> HOW TO COMPLETE THIS TASK
Find the line holding "phonon BTE) 14.60" in the entries below. Give it again exactly, along with every line after it up to and including the line holding "phonon BTE) 136.79".

INFORMATION SHOWN Block Start

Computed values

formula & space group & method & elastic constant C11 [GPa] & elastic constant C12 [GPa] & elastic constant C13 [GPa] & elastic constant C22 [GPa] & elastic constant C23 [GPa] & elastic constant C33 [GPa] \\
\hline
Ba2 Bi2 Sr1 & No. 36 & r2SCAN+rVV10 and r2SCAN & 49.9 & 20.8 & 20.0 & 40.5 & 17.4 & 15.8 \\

INFORMATION SHOWN Block End
INFORMATION SHOWN Block Start

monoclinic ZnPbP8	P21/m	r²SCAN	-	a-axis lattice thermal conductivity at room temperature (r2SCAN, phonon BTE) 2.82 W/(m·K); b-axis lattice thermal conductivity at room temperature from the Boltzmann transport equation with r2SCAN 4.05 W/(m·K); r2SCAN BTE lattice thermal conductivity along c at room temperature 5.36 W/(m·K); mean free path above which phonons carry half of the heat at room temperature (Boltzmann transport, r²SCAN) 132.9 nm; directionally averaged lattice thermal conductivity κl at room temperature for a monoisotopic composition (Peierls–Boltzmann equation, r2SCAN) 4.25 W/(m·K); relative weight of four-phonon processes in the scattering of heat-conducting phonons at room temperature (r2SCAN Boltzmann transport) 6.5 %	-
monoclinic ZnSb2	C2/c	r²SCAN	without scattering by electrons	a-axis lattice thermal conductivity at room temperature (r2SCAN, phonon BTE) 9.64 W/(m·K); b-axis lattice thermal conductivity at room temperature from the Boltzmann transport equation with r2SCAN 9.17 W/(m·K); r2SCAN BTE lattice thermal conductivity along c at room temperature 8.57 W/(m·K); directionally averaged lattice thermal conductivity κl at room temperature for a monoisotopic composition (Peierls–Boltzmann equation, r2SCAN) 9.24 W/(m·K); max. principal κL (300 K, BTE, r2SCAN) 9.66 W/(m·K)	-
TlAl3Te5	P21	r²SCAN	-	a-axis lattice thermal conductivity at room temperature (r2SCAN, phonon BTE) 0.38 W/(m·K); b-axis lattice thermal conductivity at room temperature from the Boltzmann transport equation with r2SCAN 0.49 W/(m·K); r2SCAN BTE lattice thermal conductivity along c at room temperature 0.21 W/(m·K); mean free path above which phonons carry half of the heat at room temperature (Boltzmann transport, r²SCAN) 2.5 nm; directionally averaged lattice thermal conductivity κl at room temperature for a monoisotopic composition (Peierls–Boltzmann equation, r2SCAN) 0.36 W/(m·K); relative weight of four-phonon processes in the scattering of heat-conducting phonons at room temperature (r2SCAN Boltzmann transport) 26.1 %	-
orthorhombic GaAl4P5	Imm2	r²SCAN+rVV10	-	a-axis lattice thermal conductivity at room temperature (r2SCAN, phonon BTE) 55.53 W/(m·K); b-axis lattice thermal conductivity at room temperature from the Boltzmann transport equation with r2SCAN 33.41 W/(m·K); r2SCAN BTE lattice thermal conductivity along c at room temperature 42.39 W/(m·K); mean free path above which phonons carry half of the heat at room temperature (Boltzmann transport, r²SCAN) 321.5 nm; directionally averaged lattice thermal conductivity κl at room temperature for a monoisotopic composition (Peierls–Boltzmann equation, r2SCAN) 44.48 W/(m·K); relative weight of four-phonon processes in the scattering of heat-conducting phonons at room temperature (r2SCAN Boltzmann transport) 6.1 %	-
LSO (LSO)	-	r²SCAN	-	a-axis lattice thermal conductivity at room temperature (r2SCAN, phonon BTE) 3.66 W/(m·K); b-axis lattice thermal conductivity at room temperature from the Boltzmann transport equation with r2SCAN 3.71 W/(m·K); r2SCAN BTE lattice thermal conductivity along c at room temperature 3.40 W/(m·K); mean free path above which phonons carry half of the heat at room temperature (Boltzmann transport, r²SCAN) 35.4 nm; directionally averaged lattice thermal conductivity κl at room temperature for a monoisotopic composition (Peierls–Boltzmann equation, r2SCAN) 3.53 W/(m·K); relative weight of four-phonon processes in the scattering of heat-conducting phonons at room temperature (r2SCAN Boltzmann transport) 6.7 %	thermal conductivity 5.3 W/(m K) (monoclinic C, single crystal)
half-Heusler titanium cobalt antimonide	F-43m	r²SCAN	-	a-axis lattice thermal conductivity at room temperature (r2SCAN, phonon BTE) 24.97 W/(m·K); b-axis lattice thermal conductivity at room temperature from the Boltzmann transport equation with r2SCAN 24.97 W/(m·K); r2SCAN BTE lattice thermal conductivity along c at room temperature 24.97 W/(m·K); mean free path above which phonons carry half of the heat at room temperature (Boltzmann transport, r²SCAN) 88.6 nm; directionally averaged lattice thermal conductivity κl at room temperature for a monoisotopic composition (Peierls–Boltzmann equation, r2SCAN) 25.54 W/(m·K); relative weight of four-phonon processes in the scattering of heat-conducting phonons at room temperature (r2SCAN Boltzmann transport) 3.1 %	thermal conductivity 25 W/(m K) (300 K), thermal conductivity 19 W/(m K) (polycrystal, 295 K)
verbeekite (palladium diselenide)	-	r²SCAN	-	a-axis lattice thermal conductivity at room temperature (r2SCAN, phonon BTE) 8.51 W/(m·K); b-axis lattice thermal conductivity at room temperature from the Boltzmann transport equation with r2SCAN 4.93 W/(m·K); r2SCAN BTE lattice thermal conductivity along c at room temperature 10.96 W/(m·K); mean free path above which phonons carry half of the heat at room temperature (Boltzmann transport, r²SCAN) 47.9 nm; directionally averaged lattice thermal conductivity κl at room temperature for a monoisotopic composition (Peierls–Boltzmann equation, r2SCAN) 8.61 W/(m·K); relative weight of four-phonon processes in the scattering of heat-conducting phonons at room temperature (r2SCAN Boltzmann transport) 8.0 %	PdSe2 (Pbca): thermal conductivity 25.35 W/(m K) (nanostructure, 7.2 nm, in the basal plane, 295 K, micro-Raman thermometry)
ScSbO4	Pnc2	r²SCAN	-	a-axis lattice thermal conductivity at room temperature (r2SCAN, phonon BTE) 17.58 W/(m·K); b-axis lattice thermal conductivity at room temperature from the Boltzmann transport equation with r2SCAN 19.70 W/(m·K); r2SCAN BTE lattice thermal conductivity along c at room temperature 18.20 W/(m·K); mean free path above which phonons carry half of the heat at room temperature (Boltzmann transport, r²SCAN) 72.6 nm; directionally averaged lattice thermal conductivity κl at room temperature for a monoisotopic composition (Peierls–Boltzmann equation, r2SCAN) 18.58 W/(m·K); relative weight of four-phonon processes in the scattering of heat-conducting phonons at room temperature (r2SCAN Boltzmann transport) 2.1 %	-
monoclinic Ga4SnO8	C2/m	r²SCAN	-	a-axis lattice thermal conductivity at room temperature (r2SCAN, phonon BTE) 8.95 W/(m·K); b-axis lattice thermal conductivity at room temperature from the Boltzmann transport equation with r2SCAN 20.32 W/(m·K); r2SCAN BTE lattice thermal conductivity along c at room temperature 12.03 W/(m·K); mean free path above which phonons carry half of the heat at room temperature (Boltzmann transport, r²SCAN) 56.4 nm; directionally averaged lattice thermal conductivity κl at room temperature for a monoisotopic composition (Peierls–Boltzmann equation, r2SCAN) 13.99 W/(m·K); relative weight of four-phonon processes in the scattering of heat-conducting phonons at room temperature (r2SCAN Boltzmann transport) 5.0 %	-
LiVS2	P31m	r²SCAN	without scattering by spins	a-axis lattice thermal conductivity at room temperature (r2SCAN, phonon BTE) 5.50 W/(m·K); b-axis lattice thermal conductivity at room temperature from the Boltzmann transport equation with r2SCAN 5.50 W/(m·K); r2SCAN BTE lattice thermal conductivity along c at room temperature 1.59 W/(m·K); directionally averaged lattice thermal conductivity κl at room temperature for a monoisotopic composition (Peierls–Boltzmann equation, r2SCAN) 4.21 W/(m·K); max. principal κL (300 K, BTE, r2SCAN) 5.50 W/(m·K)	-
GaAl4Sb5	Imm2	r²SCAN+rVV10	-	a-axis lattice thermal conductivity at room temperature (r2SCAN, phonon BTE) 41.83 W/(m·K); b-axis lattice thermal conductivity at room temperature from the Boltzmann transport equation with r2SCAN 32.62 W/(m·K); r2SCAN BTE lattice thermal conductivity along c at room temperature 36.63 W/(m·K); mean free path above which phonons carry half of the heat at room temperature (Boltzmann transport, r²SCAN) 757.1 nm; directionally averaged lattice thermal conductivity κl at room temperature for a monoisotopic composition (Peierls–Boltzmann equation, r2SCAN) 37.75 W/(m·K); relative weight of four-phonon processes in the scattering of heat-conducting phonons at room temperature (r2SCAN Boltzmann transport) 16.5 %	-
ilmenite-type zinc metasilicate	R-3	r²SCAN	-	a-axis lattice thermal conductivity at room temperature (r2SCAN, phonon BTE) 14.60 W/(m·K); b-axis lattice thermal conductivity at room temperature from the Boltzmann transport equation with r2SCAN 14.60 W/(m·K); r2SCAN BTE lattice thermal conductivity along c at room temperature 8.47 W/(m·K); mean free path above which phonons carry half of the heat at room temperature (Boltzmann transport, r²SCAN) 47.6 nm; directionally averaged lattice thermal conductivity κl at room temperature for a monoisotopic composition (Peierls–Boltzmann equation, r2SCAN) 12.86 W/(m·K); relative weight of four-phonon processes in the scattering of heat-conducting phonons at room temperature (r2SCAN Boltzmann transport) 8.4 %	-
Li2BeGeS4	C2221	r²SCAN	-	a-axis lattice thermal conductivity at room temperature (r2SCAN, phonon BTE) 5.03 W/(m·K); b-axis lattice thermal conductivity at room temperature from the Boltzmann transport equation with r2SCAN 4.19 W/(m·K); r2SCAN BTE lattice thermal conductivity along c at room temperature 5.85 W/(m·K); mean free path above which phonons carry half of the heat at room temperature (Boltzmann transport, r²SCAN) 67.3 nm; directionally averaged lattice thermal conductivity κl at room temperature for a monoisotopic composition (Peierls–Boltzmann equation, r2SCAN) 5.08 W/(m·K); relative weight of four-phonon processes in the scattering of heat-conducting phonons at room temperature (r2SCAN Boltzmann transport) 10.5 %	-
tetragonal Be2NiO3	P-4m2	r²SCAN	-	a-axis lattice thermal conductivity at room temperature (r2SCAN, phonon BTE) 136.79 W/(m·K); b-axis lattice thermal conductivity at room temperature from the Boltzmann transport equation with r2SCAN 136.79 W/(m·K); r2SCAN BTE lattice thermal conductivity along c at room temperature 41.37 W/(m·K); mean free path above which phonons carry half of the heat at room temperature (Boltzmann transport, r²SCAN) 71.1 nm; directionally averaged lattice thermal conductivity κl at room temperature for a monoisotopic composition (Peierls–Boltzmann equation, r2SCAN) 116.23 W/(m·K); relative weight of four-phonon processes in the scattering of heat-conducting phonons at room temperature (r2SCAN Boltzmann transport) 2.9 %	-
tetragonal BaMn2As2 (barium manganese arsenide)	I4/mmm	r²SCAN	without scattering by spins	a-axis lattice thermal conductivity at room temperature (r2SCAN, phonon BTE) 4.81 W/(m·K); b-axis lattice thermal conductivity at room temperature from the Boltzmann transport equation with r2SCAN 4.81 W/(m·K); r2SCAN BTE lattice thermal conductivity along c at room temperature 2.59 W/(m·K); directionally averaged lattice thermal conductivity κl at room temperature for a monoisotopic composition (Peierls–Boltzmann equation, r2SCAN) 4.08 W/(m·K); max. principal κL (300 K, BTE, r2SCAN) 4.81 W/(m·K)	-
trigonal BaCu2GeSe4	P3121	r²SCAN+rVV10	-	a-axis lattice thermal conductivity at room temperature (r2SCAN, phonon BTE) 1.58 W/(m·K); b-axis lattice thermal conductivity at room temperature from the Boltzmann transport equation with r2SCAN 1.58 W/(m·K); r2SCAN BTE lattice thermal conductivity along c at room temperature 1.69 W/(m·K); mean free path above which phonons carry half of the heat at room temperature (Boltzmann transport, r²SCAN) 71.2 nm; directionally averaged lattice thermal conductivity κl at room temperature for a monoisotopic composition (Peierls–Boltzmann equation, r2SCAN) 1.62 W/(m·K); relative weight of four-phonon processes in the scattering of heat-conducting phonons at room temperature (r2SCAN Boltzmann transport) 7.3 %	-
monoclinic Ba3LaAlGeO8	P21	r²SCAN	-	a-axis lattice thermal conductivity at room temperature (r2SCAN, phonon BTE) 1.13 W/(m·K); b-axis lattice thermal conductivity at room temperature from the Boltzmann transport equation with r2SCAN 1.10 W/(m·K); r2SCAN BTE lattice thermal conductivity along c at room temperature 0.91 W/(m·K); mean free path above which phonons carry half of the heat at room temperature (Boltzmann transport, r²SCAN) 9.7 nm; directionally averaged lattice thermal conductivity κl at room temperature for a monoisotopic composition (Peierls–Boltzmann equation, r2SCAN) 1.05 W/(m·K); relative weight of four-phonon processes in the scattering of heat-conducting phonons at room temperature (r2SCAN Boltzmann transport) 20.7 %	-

INFORMATION SHOWN Block End

> FINAL ANSWER
ilmenite-type zinc metasilicate	R-3	r²SCAN	-	a-axis lattice thermal conductivity at room temperature (r2SCAN, phonon BTE) 14.60 W/(m·K); b-axis lattice thermal conductivity at room temperature from the Boltzmann transport equation with r2SCAN 14.60 W/(m·K); r2SCAN BTE lattice thermal conductivity along c at room temperature 8.47 W/(m·K); mean free path above which phonons carry half of the heat at room temperature (Boltzmann transport, r²SCAN) 47.6 nm; directionally averaged lattice thermal conductivity κl at room temperature for a monoisotopic composition (Peierls–Boltzmann equation, r2SCAN) 12.86 W/(m·K); relative weight of four-phonon processes in the scattering of heat-conducting phonons at room temperature (r2SCAN Boltzmann transport) 8.4 %	-
Li2BeGeS4	C2221	r²SCAN	-	a-axis lattice thermal conductivity at room temperature (r2SCAN, phonon BTE) 5.03 W/(m·K); b-axis lattice thermal conductivity at room temperature from the Boltzmann transport equation with r2SCAN 4.19 W/(m·K); r2SCAN BTE lattice thermal conductivity along c at room temperature 5.85 W/(m·K); mean free path above which phonons carry half of the heat at room temperature (Boltzmann transport, r²SCAN) 67.3 nm; directionally averaged lattice thermal conductivity κl at room temperature for a monoisotopic composition (Peierls–Boltzmann equation, r2SCAN) 5.08 W/(m·K); relative weight of four-phonon processes in the scattering of heat-conducting phonons at room temperature (r2SCAN Boltzmann transport) 10.5 %	-
tetragonal Be2NiO3	P-4m2	r²SCAN	-	a-axis lattice thermal conductivity at room temperature (r2SCAN, phonon BTE) 136.79 W/(m·K); b-axis lattice thermal conductivity at room temperature from the Boltzmann transport equation with r2SCAN 136.79 W/(m·K); r2SCAN BTE lattice thermal conductivity along c at room temperature 41.37 W/(m·K); mean free path above which phonons carry half of the heat at room temperature (Boltzmann transport, r²SCAN) 71.1 nm; directionally averaged lattice thermal conductivity κl at room temperature for a monoisotopic composition (Peierls–Boltzmann equation, r2SCAN) 116.23 W/(m·K); relative weight of four-phonon processes in the scattering of heat-conducting phonons at room temperature (r2SCAN Boltzmann transport) 2.9 %	-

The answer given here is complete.